Friday, September 15, 2017

Gematria Debunked by...Cats

That is intended to evoke a WTF? response. But although this is more mockery than serious linguistic analysis I get the choice of what angle I want to approach this.


And in a weird way, this should make some sense.


A reminder that someone got the bright/really stupid idea that the NIPTUCKS created our entire language instead of gematria just being a practice performed on holy text. Sports and dead 20th, 21st century celebrities being absent from those texts.


You are allowed to do gematria on personalized, that can't be proven. Dreams. Dan heard a loud noise and we got the gematria of LOUD NOISE. Dan did Gematria on the misspelling of Kirk Cameron's name.


It's hard to describe the poem, Jabberwocky in regards to spell checking. A significant number of words were made up. Load it into Microsoft Word and the spell checker goes ape shit crazy. But Lewis Carroll is well known. The heroes "vorpal blade" became part of the lingo in Dungeons and Dragons. D&D is famous enough to be one of the 63 toys inducted into the toy hall of fame. Movies and television are greatly influenced by D&D. Since some of the celebrities involved are dead it's a safe bet that Lewis Carroll was important to the NIPTUCKS.


Alice in Wonderland has the Cheshire cat. Hardly a typical cat by the most common standards. (A cat being defined as "annoying excuse for lazy pet owners that never got a dog.). But nevertheless a cat.


Oh, just for additional ammo...Dr. Seuss, Cat in The Hat, more movies.  More made up words.

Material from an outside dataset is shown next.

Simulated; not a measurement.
{"formula": "LuNbO4", "space_group": "C2/c", "property": "spin–orbit splittings at the band edges", "method": {"name": "r²SCAN with spin–orbit coupling", "program": "dft", "known_error": "In our tests on 11 semiconductors with no atom heavier than tellurium, r²SCAN's split-off energies were typically 5% under the measured ones (in Carrier and Wei, arXiv:cond-mat/0403409), while its gaps are usually too narrow, and its spin splittings have had only one test against measurement (Sakano et al., arXiv:1205.3005)."}, "notes": ["The bands, and so the gap, were made self-consistent with spin–orbit coupling, with no atom moved.", "The crystal has an inversion, which with time reversal keeps every level twofold, so no band's spins are split.", "r²SCAN puts lutetium's filled 4f level too high, so it may form the valence top here or mix into it, where a real crystal's doesn't.", "Coordinates of k are in the reciprocal axes of the conventional cell.", "The remaining notes are on the crystal's structure and ground state.", "In a wide-gap oxide of Ti, V, Nb, Ta, Mo or W, the gap in r²SCAN is typically 0 to 15% below the measured edge of absorption, by our tests."], "values": {"r²SCAN_gap_without_the_coupling_eV": 4.09, "r²SCAN_gap_with_the_coupling_eV": 4.06, "valence_top_at": "Γ", "conduction_bottom_at": "near k = (0.11, 0.01, 0.4)", "valence_spin_splitting_meV": 0, "valence_spin_splitting_coefficient_α_eV_Å": 0, "conduction_spin_splitting_meV": 0, "conduction_spin_splitting_coefficient_α_eV_Å": 0}, "structure": {"cell": {"a": 7.015, "b": 10.833, "c": 5.054, "beta": 132.18}, "sites": [["Lu", "4e", 0, 0.1282, 0.25], ["Nb", "4e", 0, 0.6098, 0.25], ["O", "8f", 0.1652, 0.2881, 0.6631], ["O", "8f", 0.2498, 0.0324, 0.7931]], "relaxed_in": "r²SCAN", "starting_structure": "a calculated one from the Materials Project"}, "ground_state": {"method": "r²SCAN", "program": "dft", "energy_above_hull_meV_per_atom": 0, "magnetic_order": "none"}, "notes_on_the_results": {"notes": ["Without the coupling, neither edge is a threefold level that lies clear of the other bands, so no split-off energy is given."]}, "run_times": {"this_property": ["r²SCAN+SOC single point with band energies (12 atoms, 75 k-points, with a search for the band edges): 4.2 min on 16 vCPUs (Intel Xeon)."]}}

Lewis Carroll important. Made up words important. Cats important. Personalized events that can't be proven important.


Growing up we had the family cat. Her name was Frisky. She used to wake me up by walking on my pillow and purring loudly so I would get up and feed her. What the family did not have concurrent with a cat was a computer.


Much the same as the waking me up story, cats tend to do things to get attention. I know people that have cats. And you can Google something like "cat and computer keyboard" and find that this is common enough to have made it to the Internet. Cats walk on and/or flop down (notice the purposeful avoidance of having to choose between "lay down" and "lie down") on the keyboard. Their paws or fat asses inevitably striking some of the keys.

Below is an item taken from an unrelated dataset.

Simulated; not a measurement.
{"formula": "Cr2CAs", "space_group": "R-3m", "property": "magnetocrystalline anisotropy and orbital moments", "method": {"name": "r²SCAN with spin–orbit coupling, by second variation with a local stand-in for r²SCAN's exchange–correlation kernel in the spins' response", "program": "dft", "known_error": "On 20 ferromagnetic metals in our tests, given their measured structures and orders, it had the measured easy direction for 15 and the anisotropy constant within a factor of two for 10, but another order can reverse its sign."}, "notes": ["In the calculated order, spins are opposed in all of the Cr–Cr pairs at 2.70 Å and in none at 3.11 Å. The real crystal's pattern can be another.", "Orbital moments are means over a site's atoms, within atomic spheres, in second variation, and positive where parallel to the atom's spin.", "The finest k-mesh has 3,456 points, with 64 empty bands and a smearing of 0.1 eV.", "The anisotropy is for 0 K, and includes the dipolar energy. We haven't tested the orbital moments against measurements.", "The remaining notes are on the crystal's structure and ground state.", "r²SCAN puts the magnetic metals Cr, Fe and Co too low in energy beside many of their compounds, so one that has been made can seem unstable, most of all where that element is among its competing phases.", "r²SCAN can give a metal moments that are too large, or that the real one lacks, and can choose the wrong order."], "caution": "The crystal's structure or ground state is in some doubt; see the notes after the results.", "values": {"anisotropy_constant_MJ_per_m3": -0.66, "anisotropy_energy_meV_per_magnetic_atom": -0.099, "easy_plane_at_right_angles_to": "c", "direction_is_clear_of_the_k_point_error": true, "orbital_moments_μB": {"spins along c": {"Cr": -0.016}, "spins along a": {"Cr": -0.011}}}, "structure": {"cell": {"a": 3.115, "c": 17.227}, "sites": [["Cr", "6c", 0, 0, 0.275], ["C", "3a", 0, 0, 0], ["As", "3b", 0, 0, 0.5]], "relaxed_in": "r²SCAN", "starting_structure": "a calculated one from the Alexandria database"}, "ground_state": {"method": "r²SCAN", "program": "dft", "energy_above_hull_meV_per_atom": 112, "magnetic_order": "antiferromagnetic"}, "notes_on_the_results": {"notes": ["Spin–orbit coupling is added to the collinear state by second variation. In r²SCAN the spin moments within atomic spheres are Cr ±2.06, As ±0.14 μB.", "The spins lie in the plane at right angles to c. Along c they cost 0.099 meV per magnetic atom more, so K = −0.66 MJ/m³, to within about 0.01 from the k-points and their smearing.", "In meV per magnetic atom, the energy along a less that along c is made of −0.032 from spin–orbit coupling in second variation and −0.067 from the dipolar fields of every atom's moment (without a sample's shape). Half the change in each element's spin–orbit energy is Cr +0.025, C −0.001, As −0.056. That splits what two elements cause together equally between them, and would add up to the first part if second order were exact.", "The remaining notes are on the crystal's structure and ground state.", "Another structure of this formula, one built by analogy with a form of V₂CAs, in space group P6_3/mmc, lies 41 meV per atom below the crystal."]}, "run_times": {"this_property": ["r²SCAN single point with force-theorem magnetic anisotropy (8 atoms, 432 k-points, spin-polarised): 36 s on 4 vCPUs (AMD EPYC).", "r²SCAN single point with force-theorem magnetic anisotropy (8 atoms, 432 k-points, 3,456-point k-mesh for the non-self-consistent bands, spin-polarised): 41 s on 16 vCPUs (AMD EPYC).", "pymatgen, Ewald sums of magnetic dipoles: 1 s on 4 vCPUs (AMD EPYC).", "Together these used 13 vCPU-minutes."]}}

Congratulations dumb asses. By not sticking to the original use of Gematria on the Bible you have just allowed your cat to indicate that something like"df dfgddghhsacvvfffdfbvddffc" is now deeply meaningful. It is text. The letters have values.


The odds that your cat will type in, "Jenna Coleman, although pleasing to the eye, should be mistrusted because in fact she is the Antichrist" is exceedingly small. It ranks on the probability of happening scale just above only one thing-gematria having any useful value. The odds your cat will produce a string of nonsense characters that have the same value in simple, non-reduced is slightly better. Any sense that could ever be made would have to be cross matching with reductions and further interpretation of the resulting two digit numbers.

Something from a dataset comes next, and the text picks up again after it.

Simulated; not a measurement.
{"formula": "La3Ir2Ge4", "space_group": "C2/m", "property": "Mössbauer parameters", "of": {"nucleus": "193Ir"}, "method": {"name": "r²SCAN", "program": "our DFT code", "known_error": "In our tests its isomer shifts missed 7 measured ones by 0.12 mm/s on average, of a range of 2.5, but none was in an alloy."}, "notes": ["The parameters are for atoms at rest. They are calculated with harder PAW data than usual. Velocities are for the γ ray of 73 keV. The splitting has the sign of eQVzz, for the ground level's tabulated quadrupole moment Q of +751 mb (Stone, IAEA, INDC(NDS)-0833, 2021).", "The isomer shift is against Ir metal, from the density at the nucleus by a straight line that is fitted to the measured shifts of 7 sites. So few sites make the known error itself unsure, and five of them are complex ions, which we calculated in salts of our own choice. We have compared this nucleus's splitting with measurement in only one oxide, where they agreed.", "Spin–orbit coupling is left out, which can move the gradients at and beside Ir. In our tests it moved some heavy elements' by next to nothing, and Bi's in Bi₂Se₃ by over half.", "In our repeats, our DFT code's and VASP's largest splittings of this nucleus differed by over a quarter in 8 of 34 crystals."], "values": {"sites": {"Ir": {"isomer_shift_mm_per_s": -0.19}}}, "structure": {"cell": {"a": 11.626, "b": 4.338, "c": 8.473, "beta": 109.66}, "sites": [["La", "2a", 0, 0, 0], ["La", "4i", 0.3869, 0, 0.3099], ["Ir", "4i", 0.3017, 0, 0.6362], ["Ge", "4i", 0.1073, 0, 0.3929], ["Ge", "4i", 0.2886, 0, 0.9234]], "relaxed_in": "r²SCAN", "starting_structure": "a calculated one from the Alexandria database"}, "ground_state": {"method": "r²SCAN", "program": "our DFT code", "energy_above_hull_meV_per_atom": 34, "magnetic_order": "none"}, "notes_on_the_results": {"notes": ["By Löwdin's projections, Ir's d orbitals hold 8.05 electrons, and dxy + dx²−y² − (dxz + dyz)/2 − dz² is +0.09, with z along the axis of Vzz. These counts move charge from anions to cations, so they compare only between sites with like neighbours, and to about 0.03 electron. A positive imbalance makes Vzz more positive, but uneven p orbitals, which aren't counted, often outweigh it.", "The remaining notes are on the crystal's structure and ground state.", "Another structure of this formula, one from Alexandria in space group C2/m too but with its atoms arranged differently, lies 18 meV per atom below the crystal."]}, "run_times": {"this_property": ["Our DFT code, r²SCAN single point with electric field gradients, 2 runs (9 atoms, 800 eV cutoff): 65 s (972 k-points) and 2.7 min (2,160 k-points) on 16 vCPUs (AMD EPYC).", "Our DFT code, r²SCAN single point (9 atoms, 480 k-points): 19 s on 16 vCPUs (AMD EPYC).", "Together these used 66 vCPU-minutes."]}}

Another big lamprey argument over exactly what is significant. Carroll/Geisel should certainly be considered high up on the food chain of significance. "jnknnmlpkoknknkm" should probably not. But what if your cat just hits "sad"? This could have maybe already has happened. The cat senses you are frustrated at what you are doing on the computer. You're feeling sad, and the cat decides to cheer you up. The keys are close together. You can dismiss it as a remarkable coincidence or do gematria on it.


Two more points about cats and keyboards and Gematria.


Use of an apostrophe is even more difficult for a cat. My keypad requires me to shift to bring up the character. Since these guys just can't seem to get the proper use of an apostrophe right, it makes me think catmatria is not to be taken seriously.


However, in regards to holy text - Satan does have the nickname, Old Scratch. Maybe there's a master plan already set in motion once cats get tired of pushing things off the edge of the table.


You may never look at cats the same way ever again.